Wu calls for self-control regarding Diaoyutai dispute

‘UNPRECEDENTED’The premier said the nation would continue to take a ‘hard-line’ stance on the issue, but said no one wanted to see a war over it

By Flora Wang  /  STAFF REPORTER

Premier Wu Den-yih (吳敦義) yesterday urged China, Japan and Taiwan to exercise self-control in view of escalating tensions over the disputed Diaoyutai islands (釣魚台).

“We firmly believe that the nation holds sovereignty over the islands, but this has become a controversial issue that cannot be resolved within a short period of time,” Wu said. “Everyone should control themselves. No one would want to see the three parties [Taiwan, China and Japan] go to war over the Diaoyutais.”

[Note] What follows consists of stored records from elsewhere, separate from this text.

* uncovered (0001) face of ruthenium, S atom (bonded to 4 F, and to 2 Ru of the surface) of intact adsorbed SF4, coverage 0.99 per nm²: r2SCAN ΔSCF on r2SCAN+rVV10 geometries (remark: not checked against measurements; at best metastable, as a reacted form is lower) S 2p3/2 chemical shift from sulfur bonded to 4 F in the free SF₄ molecule, vacuum-referenced by adding the adsorbate-free surface's work function -5.97 eV, initial-state (IS) shift of the S 2p3/2 core-electron binding energy from that of S attached to 4 F in gaseous SF₄, corrected by adding the adsorbate-free surface's work function -1.21 eV, final-state (FS) term of the S 2p3/2 CLS (ref. S bound to 4 F in SF₄ gas, adsorbate-free surface WF added) -4.76 eV
* (2×1)-reconstructed Si(100) surface with each dimer atom capped by one H, S atom (in COS; bonded to C, and to Si of the surface) of reacted COS (inserted into a surface Si-Si bond), coverage 0.85 per nm²: HSE06 ΔSCF on r2SCAN+rVV10 geometries (remark: not checked against measurements; other products may be lower) S 2p3/2 binding energy minus that of S bonded to C in gaseous COS -3.89 eV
Computed values

| crystal | method | remark | E_a from the adsorbed reactant [eV] |
|---|---|---|---|
| CH₃CH₂CH₂CH₂* → CH₃CH₂CH₂CH* + H* on Ru(101̄5) | rev-vdW-DF2 | this method missed its lab check | 0.47 |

formula	symmetry	case	theory	a_iso(¹⁴N) [MHz]	¹⁴N anisotropic hyperfine constant b (A∥ = a + 2b) [MHz]	¹⁴N NQCC [MHz]	η_Q	∫(ρ↑ − ρ↓) dV over the atom's Voronoi cell [electrons]	spin-up minus spin-down s occupation in the atom's PAW sphere [electrons]
β-Si3N4	P63/m	interstitial Ta (Ta_{i}), charge +3, spin 1, about S6 symmetry, nucleus: N with 3 Si at 1.72 to 1.75 Å, 3.25 Å from the atom with the most spin, mean of 6 alike	HSE06	0.88	0.44	-2.07	0.15	0.017	0.001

At the DFT-PBE level, Ca3 N1 Sb1 (Pm-3m) (remark: without LO-TO splitting) shows a highest Γ-point phonon frequency of 316 cm^-1.
According to DFT-r2SCAN, CuAu-ordered Ga2AsSb (P-4m2) (remark: without LO-TO splitting) has a highest Γ-point phonon frequency of 251 cm^-1.
According to PET-OMat-S (machine-learned potential), In4NPSb2 (R3m) (remark: without LO-TO splitting) has a highest Γ-point phonon frequency of 477 cm^-1.
According to PET-OMat-S (machine-learned potential), Cu1 Ni1 (Pm-3m) (at the lattice parameters of NiAl) (remark: without LO-TO splitting) has a highest Γ-point phonon frequency of 232 cm^-1.
According to SevenNet-0 (machine-learned potential), Ga5P4As (I-4m2) (remark: without LO-TO splitting) has a highest Γ-point phonon frequency of 326 cm^-1.
At the SevenNet-0 (machine-learned potential) level, Cs2 Ga2 O3 S1 (R-3m) (remark: without LO-TO splitting) shows a highest Γ-point phonon frequency of 819 cm^-1.
According to MS2, a free-standing 2D crystal of P (phosphorus) (biaxially strained in plane by +1.6%) (remark: without LO-TO splitting) has a highest Γ-point phonon frequency of 484 cm^-1.
According to MACE-MPA-0 (machine-learned potential), TaNbB2 (R-3m) (remark: without LO-TO splitting) has a highest Γ-point phonon frequency of 677 cm^-1.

With TASK, we obtain for TlInSeBr6 (I-4) (remark: doubtful) a hole effective mass mh* harmonically averaged over directions of 1.474 m_0.
With MS1, we obtain for Ag₂SrCdCl₆ (R3) (remark: doubtful) a hole effective mass mh* harmonically averaged over directions of 2.349 m_0.
With r2SCAN+D3(BJ), we obtain for Te4As3PSe2 (Cm) (remark: doubtful) a hole effective mass mh* harmonically averaged over directions of 0.251 m_0.
With DFT-PBEsol, we obtain for Pb₃SiO₆ (R3̄) (remark: doubtful) a hole effective mass mh* harmonically averaged over directions of 0.728 m_0.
Computed values

WC gives Ni2Cu2Al [I4/mmm] an electronic density of states near the Fermi level (within about 0.2 eV) of 0.470 states/eV per atom.

LDA predicts that TiWC2 [R-3m] has an electronic density of states near the Fermi level (within about 0.2 eV) of 0.355 states/eV per atom.

LDA predicts that Mn3Fe3SnGe [P-6m2] (pressurized to 10 GPa) has an electronic density of states near the Fermi level (within about 0.2 eV) of 0.933 states/eV per atom, a degree of spin polarisation around EF of 6.46 % and a largest atomic spin magnetic moment of 1.629 μ_B.

PW91 gives In2PBi [R3m] an electronic density of states near the Fermi level (within about 0.2 eV) of 0.175 states/eV per atom and a mean magnitude of the group velocity on the Fermi surface of 3.551 10⁵ m/s.

TPSS gives Ru3Co [Immm] an electronic density of states near the Fermi level (within about 0.2 eV) of 1.377 states/eV per atom, a mean magnitude of the group velocity on the Fermi surface of 2.816 10⁵ m/s, a degree of spin polarisation around EF of -21.96 % and a largest atomic spin magnetic moment of 0.994 μ_B.

PBE gives MgVO2S [P4/mmm] an electronic density of states near the Fermi level (within about 0.2 eV) of 0.257 states/eV per atom and a largest atomic spin magnetic moment of 1.017 μ_B.

rVV10 gives CuAg2Sn [Fm-3m] an electronic density of states near the Fermi level (within about 0.2 eV) of 0.232 states/eV per atom and a mean magnitude of the group velocity on the Fermi surface of 11.27 10⁵ m/s.

PBEsol gives Pt3CoGeSi3 [Pm] an electronic density of states near the Fermi level (within about 0.2 eV) of 0.280 states/eV per atom.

DFT results

Zn2HfPbO6 [R3, no. 146], on the lattice of Zn2HfSnO6 by r2SCAN => nearest-neighbor distance averaged over all atoms 2.003 angstrom, average distance from the Pb site to its 6 nearest neighbors 2.157 angstrom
SrCa2AlO4F(111) (I4/mcm) / DFT (r2SCAN) / surface energy 1.3 J m⁻²
SbSF (Pna21) / r2SCAN+rVV10 / ΔE_f -1.2 eV per atom
AgMgBeAlTe4 (P3m1) / HSE06 with spin-orbit coupling where it matters, at 300 K / HSE06 hole DOS mass 0.75 m_e
HfZrAl19B42 (Pm) / DFT (r2SCAN) / ΔE_f -0.1 eV per atom
K6Tl3Hg10VS20 (C2) / r2SCAN+rVV10 / calculated bandgap energy 0.8 eV
K5Li3Ba4Mg4H24 (R3m) / DFT (r2SCAN) / calculated bandgap energy 3.0 eV
Na3B3C20 (Pm-3n) / DFT (r2SCAN) / ΔE_f 0.3 eV per atom
PaV44 (I4/mmm) / DFT (r2SCAN) / density ρ 6.78 g cm⁻³ / E_hull (compound itself excluded from the hull) -2 meV atom⁻¹ / E_coh 4.68 eV per atom / density of states at the Fermi energy 1.50 per eV per atom
Ba2Nd2Cd2H (I-4) / DFT (PBEsol) / atomic volume 31 Å³/atom
Sr2Ir5Ga2 (R-3m) / RPBE (remark: −0.86 eV and −0.61 eV on other faces) / ΔE_N (RPBE) -1.24 eV
SiPSe (P21) / r2SCAN+rVV10 / B_0 27 GPa
NaBi2Te4 (R-3m) / r2SCAN+rVV10 / atomic volume 33 Å³/atom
According to r2SCAN meta-GGA, the (112) face of Br2 Cu3 O4 Sr2 [I4/mmm, #139] (terminated by Cu2O2 over Sr, from the bulk band edges) has an ionisation energy of 4.48 eV.
At the r²SCAN+rVV10 with HSE06 band edges level, Se on Ge's site in K4GeSe4 [P-43n] (site 2a at 0 0 0) shows a ZPL energy for hole capture by the -1 charge state of 2.34 eV, a structural relaxation energy after a defect of charge -1 captures a hole of 0.99 eV, a ⟨ħω⟩ (h⁺ capture, initial q = -1) of 15 meV, a lower limit on the Huang–Rhys factor for hole capture by a center of charge -1 of 64.7, a classical nonradiative hole-trapping barrier (defect charge -1 before capture) of 0.46 eV and a photoluminescence peak energy for radiative recombination of a valence-band hole with the defect in charge state -1 of 1.35 eV.
According to r²SCAN with HSE06 band edges, a N vacancy (V(N)) in Ca2 N2 Zn1 [I4/mmm, #139] (remark: further charges may be stable) has an ε(+1/0) − E_v of 1.56 eV and an E_c − ε(+1/0) of 0.08 eV.
According to r²SCAN+rVV10, P1 S4 Y1 [P-1, #2] has an energy of exfoliation of 14.3 meV/Å^2, an energy of exfoliation of 49 meV/atom, an ionization potential (IP) of the isolated layer of 6.86 eV and an electron affinity of an isolated layer of 4.24 eV.
At the r²SCAN+U level, a configurationally random alloy of Ba3Mn1.5V0.5O8 [R-3m, #166] shows an atomic volume of 15.7 Å³/atom.
At the r2SCAN meta-GGA level, the (100) surface of BaUTiO6 [P21/c] (ending in Ba over O) shows a mean of the two principal surface stresses (tension positive) of -1.0 N/m.
At the r2SCAN meta-GGA level, a dilute F solute on P's site in ErP [Fm-3m] (remark: with a chemical potential of -3.74 eV for the replaced atom) shows a ΔH_sol (elemental solute reference) of -6.04 eV.
According to r2SCAN meta-GGA, the (100) face of t-HfO2 (terminated by HfO2 over HfO2) has a surface energy per unit area of 1.47 J/m2.
According to r2SCAN meta-GGA, the (010) face of Al1 C1 Nb3 [Cmcm, #63] (terminated by Al over 2 Nb) has a surface energy per unit area of 2.48 J/m2.
According to r²SCAN+rVV10, a neutral As vacancy (V(As)) in CuAu-ordered GaSb0.5As0.5 (under arsenic-rich conditions) has a ΔE_f of 3.40 eV.
At the r2SCAN meta-GGA level, the (110) face of H1 K1 [Fm-3m, #225] (terminated by a half-occupied layer of H1 K1 over H1 K1) shows an energy of filled surface states above the top of the valence band of 0.13 eV and a mean of the two principal surface stresses (tension positive) of 0.1 N/m.
According to r2SCAN meta-GGA, the (100) face of sinhalite (MgAlBO4) (terminated by Mg over 2 O) has an out-of-plane displacement of outer magnesium atoms (positive away from the slab centre) of -0.46 Å.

First-principles data

With r²SCAN+rVV10, against HSE06's band edges, we obtain for Al in an interstitial position in bismuth indium sulfide (BiIn₃S₄) (Cc) an energy separation between the deepest defect level and the nearest band edge of 0.21 eV.
Calculations on LiPr2(CN2)2F3 (C2/c) with r²SCAN+rVV10 (remark: 4f moments left out) yield a magnetic moment per atom of 0.00 μB/atom.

Computed values

* Ti2SbP (P63/mmc): r2SCAN formation energy per atom -1.01 eV atom⁻¹
* Li9NS3 (Pm-3m): HSE06+D3 formation energy per atom -1.27 eV atom⁻¹
* Ag2CuRuO4 (P2/m): r²SCANh formation energy per atom -0.71 eV atom⁻¹
* copper antimony disulfide (CuSbS2) (Pnma): HSE06+D3 formation energy per atom -0.33 eV atom⁻¹ [lab value: formation enthalpy -126.9 kJ/mol (powder, 298 K, EMF with a Cu+ solid electrolyte)]
* Sr3Ir (Cmcm): r2SCAN formation energy per atom -0.17 eV atom⁻¹
* V2Cu (I4/mmm): LDA formation energy per atom 0.20 eV atom⁻¹
* CuAl5Se8 (F-43m): r2SCAN formation energy per atom -0.91 eV atom⁻¹
* ScRuB4 (Cmmm): r2SCAN formation energy per atom -0.68 eV atom⁻¹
compound & case & functional & remark & result \\
\hline
(101) surface of α-cristobalite SiO2 with a single-silanol density of 4.9 nm⁻² & N atom (in a molecule with no bond to the surface; bonded to 3 C; accepting an H bond from O) of intact adsorbed NEt3, 0.61 nm⁻² coverage & r²SCAN ΔSCF on r²SCAN+rVV10 geometries & its lab check passed, but had no case like this & core-level N 1s binding energy (from the vacuum level of the adsorbate-free surface, calibrated to one measured line) 405.17 eV \\
amorphous InGaZnO4 (cooled at 3 K/ps) & Zn atom (bonded to 4 O; 2.73 Å from the defect) at an O vacancy holding one H (charge -1; as H on metal; the missing O was bonded to 2 In and 1 Zn; nearest metals In at 1.8 Å, In at 1.8 Å, Zn at 2.0 Å, Ga at 3.0 Å and Ga at 3.4 Å) & r²SCAN & not checked against measurements; a learned potential made the glass; metals trap two of the electrons, and in HSE06 such forms are almost never as stable as charge +1; without the cell's charged background, about 0.2 eV higher per unit of positive charge; with the core hole its sign may differ & initial-state Zn 1s binding-energy shift (relative to its element's mean in the defect-free film) 0.05 eV; initial-state Zn 1s binding-energy shift (relative to the same atom without the defect) -0.31 eV \\
TiO2 (rutile) & (100) film strained 25% of the way to the lattice of RuO2, space group Pnnm & HSE06 on r²SCAN+rVV10 geometries & not checked against measurements; its symmetry isn't settled & theoretical band gap 3.38 eV \\
ionizing electron–molecule collision e + Sc(OH) → OH + Sc⁺ + 2e in the gas phase & - & CCSD(T)//ωB97X-D3(BJ) & not checked against measurements & thermochemical threshold energy at 0 K 11.67 eV \\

DFT results

1. hydrogen-free a-SiOC containing 9 at.% carbon (Si$_{42}$C$_{10}$O$_{64}$ cell), reaction Si-C + NH3 → Si-NH2 + H-C of one molecule with one Si-C bond, reaction at the bond whose TS lies lowest of those examined: PBE0-D3(BJ) on r2SCAN+rVV10 geometries (remark: barely checked against measurements; the glass is a bond-switching model; probably about 0.2 eV too low, to judge by coupled cluster on molecules) activation energy relative to the molecule's lowest-energy state next to the bond 0.93 eV
2. bare W(110) surface, O atom (bonded to Ru, and to 3 W of the surface; one of 3 alike) of intact adsorbed RuO4, 0.88 nm⁻² coverage: r2SCAN on r2SCAN+rVV10 geometries (remark: partly dissociated, with a bond stretched by over 18%; at best metastable, as a reacted form is lower) ground-state q$_{Bader}$(O) -1.15 e, atoms-in-molecules (AIM) charge on O with the core vacancy present and its charge counted -0.79 e, extra electrons in the adsorbate's Bader volumes with the core hole relative to the ground state (overestimate of charge transfer) 0.71
3. the aqueous cleavage of the Si-N bond of Si(NH2)3-NHCH3 (a cluster model of SiCN) by water (helped by H3PO4), 3 further explicit waters, etchant at 1 mol/L, associative path: LC-ωPBE-D3(BJ)/SMD//B3LYP-D4 (remark: this method missed its lab check) Gibbs free energy of the product complex relative to the separated reactants at 25 °C -149.4 kJ mol⁻¹
4. TS2 of the aqueous GeH$_2$(OH)-SnH$_3$ + F⁻ reaction (Ge–Sn cleavage, cluster model of GeSn), 3 further explicit waters, etchant at 1 mol/L, direct path with no adduct; at this point: Ge-O forms and H transfer: B3LYP-D4/C-PCM germanium–tin separation along the bond to the leaving group 4.589 Å, magnitude of the imaginary wavenumber 1216 cm^-1, length of the partially formed Ge-O bond 2.084 Å, forming bond–leaving group bond angle 40 degrees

We ran LAK on r²SCAN geometries on an O atom (bonded to 1 In and 2 Ga; 3.44 Å from the defect) at an O vacancy holding two H (charge +2; as one H on metal and a hydroxyl; the missing O was bonded to 2 In and 2 Zn; nearest metals Zn at 1.7 Å, Zn at 1.9 Å, In at 2.9 Å, In at 3.4 Å and Ga at 3.5 Å) in non-crystalline InGaZnO₄ formed by cooling at 270 kelvin per picosecond (remark: such values missed their lab check; a learned potential made the glass; includes a lasting rearrangement of the glass) and found that its ¹⁷O quadrupolar coupling constant C_Q is 4.06 MHz.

DFT results

Calculations on tetradymite-type Sb2SeTe2 with r2SCAN+D3(BJ) yield a lattice constant a of 4.201 Å and a lattice constant c of 30.53 Å. In the lab, it shows a = 4.188, c = 29.937 Å (302 K, diffraction).
Calculations on Sb-site Bi (BiSb) in CsRbCd2Sb2 (P-3m1) (1 in 8) with r2SCAN meta-GGA yield a lattice constant a of 4.877 Å, a lattice constant c of 11.49 Å, a mean distance from the doped site to its 3 nearest neighbours of 2.866 Å and a change in volume per atom of 0.723 %.
Calculations on W substituting for V (site 1 of 2) in Ta2NbV2N5 (P3m1) (1 in 8) with r2SCAN meta-GGA yield a lattice constant a of 2.879 Å, a lattice constant c of 13.97 Å, a mean distance from the doped site to its 6 nearest neighbours of 2.125 Å and a change in volume per atom of 0.703 %.
Calculations on P substituting for N (site 2 of 3) in Nb2Mo2CN3 (P2/m) (1 in 12) with r2SCAN meta-GGA yield a lattice constant a of 5.165 Å, a lattice constant b of 2.976 Å, a lattice constant c of 5.575 Å, a mean distance from the doped site to its 6 nearest neighbours of 2.336 Å and a change in volume per atom of 3.316 %.
Calculations on Zr substituting for Ti in TiPdSi (Pnma) (1 in 8) with r2SCAN meta-GGA yield a lattice constant a of 6.381 Å, a lattice constant b of 3.784 Å, a lattice constant c of 7.418 Å, a mean distance from the doped site to its 15 nearest neighbours of 2.987 Å and a change in volume per atom of 1.528 %.
With DFT (PBEsol), we obtain for Ni-site Ag (AgNi) (site 4 of 4) in RuCo7Ni4 (P3m1) (25% Ag) a lattice constant a of 2.533 Å, a lattice constant c of 24.31 Å, a mean distance from the doped site to its 12 nearest neighbours of 2.641 Å and a change in volume per atom of 5.264 %.
Calculations on Ge-site As (AsGe) (4-fold site) in La2Ni4AgGe3 (C222) (1 in 9) with r2SCAN meta-GGA yield a lattice constant a of 5.986 Å, a lattice constant b of 6.009 Å, a lattice constant c of 9.695 Å, a mean distance from the doped site to its 4 nearest neighbours of 2.463 Å and a change in volume per atom of -0.070 %.
With HSE06 hybrid DFT, we obtain for CoVO4 (C2/m) a lattice constant a of 11.55 Å, a lattice constant b of 3.655 Å, a lattice constant c of 6.274 Å, a density of 4.579 g/cm³, a mean distance to the nearest neighbour of 1.748 Å and a β of the conventional cell of 107.9 °.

DFT results

Within revPBE, Co (No. 225) is found to have a net magnetization of 1.63 μ_B/atom. Experiment gives Co (Fm-3m) a saturation moment per atom of 1.7 μB (fcc, bulk phase value). a (11-20)-oriented CuMnSe₂ surface (No. 166) (d_slab = 3.7 Å) was studied in DFT-PBE, where its net magnetization equals 1.00 μ_B/atom. Sn₂FeTaO₆ (No. 225) was studied in DFT-r2SCAN (remark: not the ground state), where its net magnetization equals 0.50 μ_B/atom. Within DFT-PBE, a (111) film of La₂MnGa₆ (thickness: approx. 10 Å, indexing: ordered cell, substitution: Cd for outermost Ga) is found to have a net magnetization of 0.31 μ_B/atom.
First-principles data

Compound & Space group & Case & Theory & D(E) averaged from about 0.4 eV below to about 0.4 eV above EF [states/eV per atom] \\
\hline
TiTaRu2 & P4/mmm & neutral Ru-on-Ta antisite, 32-atom cell & DFT (PBE) & 0.571 \\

Task: estimate the r²SCAN result for Ir3VY2 in R-3m.
Answer: V–Ir nearest-neighbor distance 2.56 Å and Y–Ir nearest-neighbor distance 2.94 Å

## Ho2YMn2Si3 [Cmcm]
PBE results
formation enthalpy: -0.64 eV atom⁻¹

## SnZnSi2O7 [C2]
LDA results
remark: doubtful: it includes the strain energy of another functional's geometry
formation enthalpy: -2.47 eV atom⁻¹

WReS$_{2}$Se$_{2}$ [No. 160] by optB88-vdW => formation energy per atom -0.53 eV atom⁻¹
Computed values

Within r²SCAN on r²SCAN+rVV10 geometries, a free-standing (112)-oriented anatase TiO<sub>2</sub> film (I41/amd, 6 cation layers thick) (HF uptake: 1 per 29 Å² per face) (remark: not checked against measurements; these methods wrongly put other TiO2 phases below rutile) is found to have an energy relative to the bulk rutile (P42/mnm) phase and free HF at 0 K of -11.8 meV per cation and an energy of the crystal that it was cut from relative to the bulk rutile (P42/mnm) phase of -42.5 meV per cation.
Computed values

We ran HSE06 on In3Al2SbTe6 in C2/m and found that its volume is 30.1 Å^3/atom.
When ordered AlP0.6Sb0.4 in I-4m2 is calculated with PBEsol, the volume is 23.7 Å^3/atom.
When TiMnRhGe in F-43m (biaxially strained by +0.8% in the (001) plane) is calculated with MACE-MPA-0 (machine-learned potential), the volume is 13.8 Å^3/atom.
We ran PET-OMAD-S (machine-learned potential) on delta′-niobium nitride in P6_3/mmc (under 10 GPa) and found that its volume is 10.1 Å^3/atom. Experimentally, NbN (P63/mmc) at ambient pressure has a volume of 10.55 Å³/atom (diffraction).
When NaCaLaH6 in P3 is calculated with r2SCAN, the volume is 12.7 Å^3/atom.
When Al3N2As in I-4m2 is calculated with r2SCAN, the volume is 13.7 Å^3/atom.
We ran r2SCAN on monoclinic HfO2 in P21/c (at 2 GPa) and found that its volume is 11.4 Å^3/atom. As measured, HfO2 (P21/c) at ambient pressure has a volume of 11.53 Å³/atom (diffraction).
We ran LDA on BaMg3La2 in P4/mmm (under uniaxial strain of -1.5% in the [110] direction) and found that its volume is 31.1 Å^3/atom.
When TaGe2 (tantalum digermanide) in I4/mmm is calculated with PET-OMat-S (machine-learned potential), the volume is 16.5 Å^3/atom. As measured, TaGe2 (P6222) has a volume of 15.79 Å³/atom (diffraction).
When ZrSi5C4Ge2 in P3m1 is calculated with r2SCAN, the volume is 14.2 Å^3/atom.
We ran PBEsol on Mg2BN2I in C2/c and found that its volume is 16.2 Å^3/atom.
We ran PBEsol on V3Zn6Al2Ga in C2/m (under 8 GPa) and found that its volume is 12.8 Å^3/atom.
When Cd3BiI3 in Pm is calculated with HSE12s, the volume is 44.2 Å^3/atom.
When LaPt4Al3 in R-3m is calculated with r2SCAN, the volume is 17.7 Å^3/atom.
We ran HSE06 on LiSrRhF6 in P312 and found that its volume is 14.0 Å^3/atom.
We ran SevenNet-0 (machine-learned potential) on MgPdZn2 in P4/mmm and found that its volume is 15.4 Å^3/atom.
When BaLaAuS3 in Cmcm is calculated with PBEsol, the volume is 24.9 Å^3/atom.
We ran r²SCAN+D3(BJ) on SbSBr in C2/m (at 8 GPa) and found that its volume is 22.5 Å^3/atom. Experimentally, SbSBr (Pnma) at ambient pressure has a volume of 26.01 Å³/atom (diffraction).
When ScSb2Se2S2Br in C2/m is calculated with PBEsol, the volume is 24.2 Å^3/atom.
We ran rSCAN on CuAu-type copper indium diselenide (biaxially strained by -1.5% in the (001) plane) and found that its volume is 24.3 Å^3/atom. In the lab, unstrained CuInSe2 (I-42d) shows a volume of 24.30 Å³/atom (293 K, diffraction).
We ran LDA on Cd3Zn2SeTe4 in I-4m2 and found that its volume is 29.0 Å^3/atom.
We ran SCAN+rVV10 on InAsO4 (indium arsenate) in I4_1/a and found that its volume is 10.8 Å^3/atom.
We ran HSE12 on Ti4GaC2Se in P-6m2 and found that its volume is 13.3 Å^3/atom.
We ran PET-MAD-S 1.6 (machine-learned potential) on B4P3Sb in Amm2 and found that its volume is 13.1 Å^3/atom.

With r²SCAN, we obtain for LiYMo2O8 (lithium yttrium molybdate) [P-1] a r2SCAN E_g w/o SOC of 3.62 eV.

Taiwan, China and Japan all claim sovereignty over the islets, known in Japan as the Senkaku islands.

Taiwan lodged a protest against Japan on Tuesday after a Taiwanese fishing boat heading to the islands to declare Taiwanese fishermen’s fishing rights was turned back by seven Japanese patrol vessels despite the protection of 12 Coast Guard Administration vessels.

Japan’s move prompted about 100 people, led by the Chung Hwa ­Baodiao Alliance, to burn the Rising Sun Flag — a symbol of Imperial Japan that is used by the Japan Ground Self-Defense Force and the Maritime Self-­Defense Force in modified forms — and to throw dead fish at Japan’s Interchange Association in Taipei in protest.

The Taiwanese government expressed “deep dissatisfaction” with Japan following an hours-long standoff between the Taiwanese fishing boat, coast guard vessels and the Japanese patrol boats.

Huang Hsi-lin (黃錫麟), chief executive officer of the alliance and one of the activists on the fishing boat, criticized the Taiwanese government as being “weak” about protecting Taiwanese fishing boats.

Wu yesterday said the government had taken an “unprecedented” hard-line stance to deal with the matter by dispatching 12 coast guard vessels to protect the fishing boat.

Wu said the government’s resolution to protect Taiwanese fishermen and the nation’s territory would remain unchanged, adding that the government will continue to take a “hard-line” stance on the issue.

“We will fight for the nation’s best interests rationally,” Wu said.